Middle East peace: Presumably less inhibited by voting and fund-raising concerns, the administration is now in a position to make clearer its strong support for implementing the provisions of the Oslo declaration of principles. This could begin by a more forthcoming position in both the White House and Congress on aid to the new Palestinian Authority and a firm stand on Jewish settlements as an obstacle to peace.

Cuba: President Clinton, conscious of electoral politics, reluctantly signed the Helms-Burton legislation penalizing others, including close allies, for dealing with Cuba. In light of the total lack of support from other countries and only moderate evidence of impact on Cuba, it is time to rethink this approach. Any review will be strongly opposed by the bill's author, reelected Sen. Jesse Helms, but without such reconsideration the US faces an extended period of legal and diplomatic challenges and a block on development of alternative policies toward Fidel Castro.

NATO expansion: The strong support in the administration and Congress for NATO expansion arose in part from the desire to win votes among Eastern European ethnic groups in the US. With the election past, it would be wise to think more seriously whether the American public is truly prepared to extend its commitment to use force to the borders of Ukraine. A US Senate rejection of such a pledge, after hopes have been raised in Europe, could spell disaster for US credibility.

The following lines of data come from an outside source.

r2SCAN gives HfPd2Au6 [C2/m] a 450 nm reflectance of 54 %, a 550 nm reflectance of 54 %, a 633 nm reflectance of 54 % and a 650 nm reflectance of 55 %. r2SCAN predicts that Sc2W4Si5 [Ibam] has a 450 nm reflectance of 48 %, a 550 nm reflectance of 50 %, a 633 nm reflectance of 50 % and a 650 nm reflectance of 49 %. r2SCAN gives La2Rh4CuSb3 [P-4m2] a 450 nm reflectance of 47 %, a 550 nm reflectance of 48 %, a 633 nm reflectance of 49 % and a 650 nm reflectance of 50 %. r2SCAN predicts that WPdPt [Imm2] has a 450 nm reflectance of 58 %, a 550 nm reflectance of 56 %, a 633 nm reflectance of 57 % and a 650 nm reflectance of 57 %. r2SCAN gives Ta2Pd9Ga [P4/mmm] a 450 nm reflectance of 60 %, a 550 nm reflectance of 63 %, a 633 nm reflectance of 61 % and a 650 nm reflectance of 61 %. r2SCAN gives Ru2GaGe [Fm-3m] a 450 nm reflectance of 51 %, a 550 nm reflectance of 41 %, a 633 nm reflectance of 32 % and a 650 nm reflectance of 30 %. r2SCAN gives ScZrZn [Cmcm] a 450 nm reflectance of 52 %, a 550 nm reflectance of 56 %, a 633 nm reflectance of 61 % and a 650 nm reflectance of 63 %. r2SCAN gives V3Cr2Ga [P4/mmm] a 450 nm reflectance of 57 %, a 550 nm reflectance of 56 %, a 633 nm reflectance of 52 % and a 650 nm reflectance of 52 %. r2SCAN gives Zn2Sb [C2/m] a 450 nm reflectance of 69 %, a 550 nm reflectance of 69 %, a 633 nm reflectance of 70 % and a 650 nm reflectance of 69 %. r2SCAN gives Th2CH2 [P-3m1] a 450 nm reflectance of 29 %, a 550 nm reflectance of 35 %, a 633 nm reflectance of 45 % and a 650 nm reflectance of 47 %. r2SCAN predicts that Y2ScCu [P4mm] has a 450 nm reflectance of 48 %, a 550 nm reflectance of 52 %, a 633 nm reflectance of 53 % and a 650 nm reflectance of 54 %. r2SCAN predicts that ScZrPt2Sn2 [R3m] has a 450 nm reflectance of 53 %, a 550 nm reflectance of 47 %, a 633 nm reflectance of 39 % and a 650 nm reflectance of 37 %.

Computed values

When Sc<sub>2</sub>InAl<sub>2</sub>N<sub>5</sub> (Immm) (+1.5% uniaxial deformation along [100]) is calculated with r2SCAN+rVV10, the calculated smallest direct gap is 2.125 eV.

We ran LAK on Ca<sub>2</sub>HfSnO<sub>6</sub> (C2/m) (fixed Sr<sub>2</sub>HfSnO<sub>6</sub> cell) and found that its calculated smallest direct gap is 4.635 eV.

When Au<sub>2</sub>BiSbS<sub>4</sub> (Cc) is calculated with HSE, the calculated smallest direct gap is 2.340 eV.

Experiment gives MgSiO3 (enstatite, Pbca) a band gap of 8.8 eV (300 K, normal-incidence specular reflectance). We ran WC on akimotoite (magnesium metasilicate) and found that its calculated smallest direct gap is 6.282 eV.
DFT results

* Ce2LiHO3 (No. 71): r2SCAN saturation magnetisation μ_0M_s 0.28 T
* AuCa3Sr (No. 221): r2SCAN saturation magnetisation μ_0M_s 0.002 T, spin polarization of the density of states at the Fermi level 5 %
* NbTaY2Si2 (No. 115): r2SCAN saturation magnetisation μ_0M_s 0.12 T, spin polarization of the density of states at the Fermi level 27 %
* Co6Hf5Sc (No. 71): r2SCAN saturation magnetisation μ_0M_s 0.31 T, spin polarization of the density of states at the Fermi level 64 %
* Fe8NbMg3 (No. 160): r2SCAN saturation magnetisation μ_0M_s 1.20 T, spin polarization of the density of states at the Fermi level -31 %
* Y5Ni2Sn (I4/mcm): r2SCAN saturation magnetisation μ_0M_s 0.019 T, spin polarization of the density of states at the Fermi level -12 %
* Co2Ir (P6/mmm): r2SCAN saturation magnetisation μ_0M_s 1.49 T, spin polarization of the density of states at the Fermi level -24 %
* NpAg3Br6Cl2 (No. 12): r2SCAN+rVV10 saturation magnetisation μ_0M_s 0.092 T, spin polarization of the density of states at the Fermi level 21 %
* Al2Ni9Zr (No. 123): r2SCAN saturation magnetisation μ_0M_s 0.13 T, spin polarization of the density of states at the Fermi level -72 %
* Cu2VZrGe4 (No. 99): r2SCAN saturation magnetisation μ_0M_s 0.008 T, spin polarization of the density of states at the Fermi level -9 %
* TiCeNa2Cl8 (No. 10): r2SCAN+U+rVV10 saturation magnetisation μ_0M_s 0.075 T
* La6AsO12 (No. 148): r2SCAN saturation magnetisation μ_0M_s 0.039 T, spin polarization of the density of states at the Fermi level -98 %
* IrNi2La8 (No. 12): r2SCAN saturation magnetisation μ_0M_s 0.030 T, spin polarization of the density of states at the Fermi level 5 %
* V5CrMn4 (P4/mmm): r2SCAN saturation magnetisation μ_0M_s 0.11 T, spin polarization of the density of states at the Fermi level -22 %
* Zn2PdSc8 (No. 12): r2SCAN saturation magnetisation μ_0M_s 0.064 T, spin polarization of the density of states at the Fermi level -3 %
* BeEuH4 (No. 62): r2SCAN saturation magnetisation μ_0M_s 1.39 T
* Ti4CaS8 (No. 12): r2SCAN saturation magnetisation μ_0M_s 0.004 T, spin polarization of the density of states at the Fermi level -1 %
* RbNpTiO5 (C2/c): r2SCAN+U saturation magnetisation μ_0M_s 0.17 T
* TiW (P4/nmm): r2SCAN saturation magnetisation μ_0M_s 0.26 T, spin polarization of the density of states at the Fermi level 33 %
* UFeCl6 (No. 12): r2SCAN+U+rVV10 saturation magnetisation μ_0M_s 0.11 T
* Au4Rh3La2 (No. 69): r2SCAN saturation magnetisation μ_0M_s 0.089 T, spin polarization of the density of states at the Fermi level -37 %
* PuCe2Rb3Se6 (No. 12): r2SCAN+rVV10 saturation magnetisation μ_0M_s 0.21 T
* AmLi4Sb2 (No. 166): r2SCAN saturation magnetisation μ_0M_s 0.52 T, spin polarization of the density of states at the Fermi level 100 %
* CrMnCoO4 (No. 91): r2SCAN+U saturation magnetisation μ_0M_s 0.63 T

Relations with the UN: Even after the election, the strong antagonism toward the United Nations and its Secretary- General, Boutros Boutros-Ghali, remains. Away from the heat of campaign politics, however, the administration should find a graceful way out of the embarrassment of US arrearage in contributing to the UN budget and the abrupt rejection of a further term for Mr. Boutros-Ghali. Neither posture helps Washington in pursuing its international agenda.

Diplomatic readiness: Because of the preelection "balance the budget" syndrome, the administration apparently has been unwilling to press to reverse the disastrous decline in funding for the Department of State and essential resources to support foreign policy. This unwillingness resulted, for example, in the administration's refusal to seek $1 million from Congress to assist Kurdish factions, a sum that might have prevented one faction from turning to Saddam Hussein. Washington was more prepared to spend 20 times that amount on missiles fired into Iraq because such an expenditure was from military funds already appropriated. The closing of posts and downsizing of the diplomatic establishment mean US diplomats will become little more than housekeepers for other government agencies. Is this what the country wants?

Election campaigns distort US foreign policymaking. Domestic politics will always be a factor, whether in the executive or the legislative branch. The constitutional cycle, however, provides windows between elections when policymaking decisions should be less dominated by political fears. Such a time has come and should be used to correct politically motivated errors of the past two years.

*David D. Newsom, former undersecretary of state, is Cumming Memorial Professor of International Affairs at the University of Virginia.